Architecture overview of “boxes and glue”#

Here is an attempt go give you an overview of the “boxes and glue” PDF typesetting library

There is a high level API (the frontend) and a low level API. Both can be used to create PDF documents. While the frontend gives you ready to use data structures and methods, you can still use the backend and create all the items yourself.

The frontend#

The typesetting frontend knows about these building blocks:

font sources: A font source represents a physical font file (OpenType, TrueType).
font families: font families group font sources together to ease switching to different font styles and weights.
document: This is the main object and represents a PDF document.
page: A document contains pages and each page has vertical lists (vlist nodes) containing typesetting material.
text: a text element is a hierarchical data structure which contains paragraphs and font switches and other elements such as hyperlinks.

The backend#

The backend has all low level functions to handle typesetting (basic font loading and accessing, language handling and hyphenation, justification of paragraphs, ...). It also contains the logging API that is used in the frontend can which can be used in the underlying application.
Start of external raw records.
DFT results

| formula | symmetry | functional | remark | result | expt. |
|---|---|---|---|---|---|
| orthorhombic Zn₃SeS₂ | Cmc2₁, #36 | HSE06 hybrid DFT | - | calculated minimum vertical gap between the valence and conduction bands 3.09 eV; calculated Eg^SOC 3.03 eV | - |
| kyanite (Al2SiO5) | P-1 | HSE06 hybrid DFT | - | calculated minimum vertical gap between the valence and conduction bands 7.83 eV; crystal density 3.67 g/cm^3; decomposition energy (negative if stable) 12 meV/atom | band gap 9.4 eV (kyanite, 300 K, normal-incidence specular reflectance), density 3.675 g/cm³ (kyanite, X-ray density) |
| monoclinic BaPbLa₂Ga₂O₈ | P2₁, #4 | HSE06 hybrid DFT | - | calculated minimum vertical gap between the valence and conduction bands 5.07 eV; calculated Eg^SOC 4.60 eV | - |
| trigonal CaMg₂Sb₂ | P3̄m1, #164 | HSE06 hybrid DFT | - | calculated minimum vertical gap between the valence and conduction bands 2.06 eV | - |
| In3S4 | Cm | HSE06 hybrid DFT | - | calculated minimum vertical gap between the valence and conduction bands 2.20 eV | - |
| Rb3Ag2GaS4 | P21/c | HSE06 hybrid DFT | - | calculated minimum vertical gap between the valence and conduction bands 3.00 eV | - |
| triclinic Ca₄CrRhV₂O₁₂ | P1̄, #2 | r2SCAN+U | - | calculated minimum vertical gap between the valence and conduction bands 0.70 eV | - |
| triclinic BaTi₆O₁₃ | P1̄, #2 | HSE06 hybrid DFT | - | calculated minimum vertical gap between the valence and conduction bands 4.34 eV | - |
| orthorhombic CsGeSb | Pnma, #62 | HSE06 hybrid DFT | - | calculated minimum vertical gap between the valence and conduction bands 2.28 eV; calculated Eg^SOC 2.26 eV | - |
| orthorhombic Sr₂Bi₂O₅ | Pnma, #62 | HSE06 hybrid DFT | - | calculated minimum vertical gap between the valence and conduction bands 3.27 eV; calculated Eg^SOC 3.16 eV | - |
| tetragonal Rh₂TeO₆ | P4₂/mnm, #136 | HSE06 hybrid DFT | - | calculated minimum vertical gap between the valence and conduction bands 1.70 eV; calculated Eg^SOC 1.50 eV | - |
| beta-PtO₂ | - | HSE06 hybrid DFT | - | calculated minimum vertical gap between the valence and conduction bands 2.19 eV | - |
| rhombohedral SnGeO₃ | R3̄, #148 | HSE06 hybrid DFT | - | calculated minimum vertical gap between the valence and conduction bands 3.94 eV | - |
| orthorhombic PtI₂ | Cmce, #64 | HSEsol | - | calculated minimum vertical gap between the valence and conduction bands 0.52 eV; calculated Eg^SOC 0.46 eV; crystal density 7.14 g/cm^3; decomposition energy (negative if stable) 55 meV/atom | PtI2 (P21/c): density 7.65 g/cm³ |
| monoclinic Ca₂PdV₂O₈ | C2/m, #12 | HSE06 hybrid DFT | - | calculated minimum vertical gap between the valence and conduction bands 3.67 eV; calculated Eg^SOC 3.48 eV | - |
| rhombohedral Ru₁₆Ge₇Si₉ | R3, #146 | HSE06 hybrid DFT | - | calculated minimum vertical gap between the valence and conduction bands 0.73 eV | - |
| triclinic Si₃F₁₀ | P1̄, #2 | HSE06 hybrid DFT | - | calculated minimum vertical gap between the valence and conduction bands 2.94 eV; crystal density 1.87 g/cm^3; decomposition energy (negative if stable) 57 meV/atom | - |
| trigonal Mg₂TeSe | P3m1, #156 | HSE06 hybrid DFT | - | calculated minimum vertical gap between the valence and conduction bands 2.66 eV; calculated Eg^SOC 2.38 eV | - |
| hexagonal Cu₂O | P6₄22, #181 | HSE06 hybrid DFT | - | calculated minimum vertical gap between the valence and conduction bands 0.60 eV | Cu2O (cuprite, Pn-3m): band gap 2.2 eV |
| ZnCo2O4 | P4122 | HSE06 hybrid DFT | - | calculated minimum vertical gap between the valence and conduction bands 2.44 eV | ZnCo2O4 (Fd-3m): optical gap 2.26 eV (film, optical transmission) |
| monoclinic B₆O₇N₅H₁₁ | P2₁, #4 | HSE06+D3 | - | calculated minimum vertical gap between the valence and conduction bands 6.35 eV; crystal density 1.74 g/cm^3; decomposition energy (negative if stable) 71 meV/atom | - |
| TiSeO4 | Pna21 | HSE06 hybrid DFT | - | calculated minimum vertical gap between the valence and conduction bands 3.90 eV | - |
| monoclinic (NO)₂(B₂F₇)(BF₄) | C2, #5 | HSE06 hybrid DFT | - | calculated minimum vertical gap between the valence and conduction bands 5.09 eV | - |
| Sc3TaO7 | C2/m | HSE06 hybrid DFT | - | calculated minimum vertical gap between the valence and conduction bands 4.75 eV | - |
| BeAl2GeN4 | I-42m | HSE06 hybrid DFT | - | calculated minimum vertical gap between the valence and conduction bands 4.52 eV; calculated Eg^SOC 4.51 eV | - |
| rhombohedral KPrCdS₃ | R3m, #160 | HSE06 hybrid DFT | 4f levels left out | calculated minimum vertical gap between the valence and conduction bands 3.07 eV; calculated Eg^SOC 3.04 eV | - |
| trigonal B₂₂P₃S₄ | P3̄m1, #164 | HSE06 hybrid DFT | - | calculated minimum vertical gap between the valence and conduction bands 4.01 eV | - |
| tetragonal Ir₃AlSi₃ | P4₁2₁2, #92 | HSE06 hybrid DFT | - | calculated minimum vertical gap between the valence and conduction bands 0.78 eV | - |
| cubic K₈Ni₃H₁₂Br₂ | Pm3̄m, #221 | HSE06 hybrid DFT | - | calculated minimum vertical gap between the valence and conduction bands 3.64 eV | - |
| Dy3BiO3 | P-1 | HSE06 hybrid DFT | 4f levels left out | calculated minimum vertical gap between the valence and conduction bands 0.56 eV | - |
| orthorhombic BaLaScZrO₆ | Pmc2₁, #26 | HSE06 hybrid DFT | - | calculated minimum vertical gap between the valence and conduction bands 5.13 eV; calculated Eg^SOC 5.11 eV | - |
| monoclinic HfZr₂TiO₈ | P2₁, #4 | HSE06 hybrid DFT | - | calculated minimum vertical gap between the valence and conduction bands 4.09 eV | - |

Noteworthy parts of the backend library#

nodes: The most important part of boxes and glue are items called “node”. A node is a small data unit which can contain for example a letter (glyph), a language information or an image.
Line breaking algorithm: The famous Knuth and Plass optimum fit line breaking algorithm is implemented in the backend. This also known from the typesetting software called TeX. It also handles hanging punctuation and font expansion.
Hyphenation: The pattern based hyphenation algorithm by Franklin Mark Liang is part of the boxes and glue backend.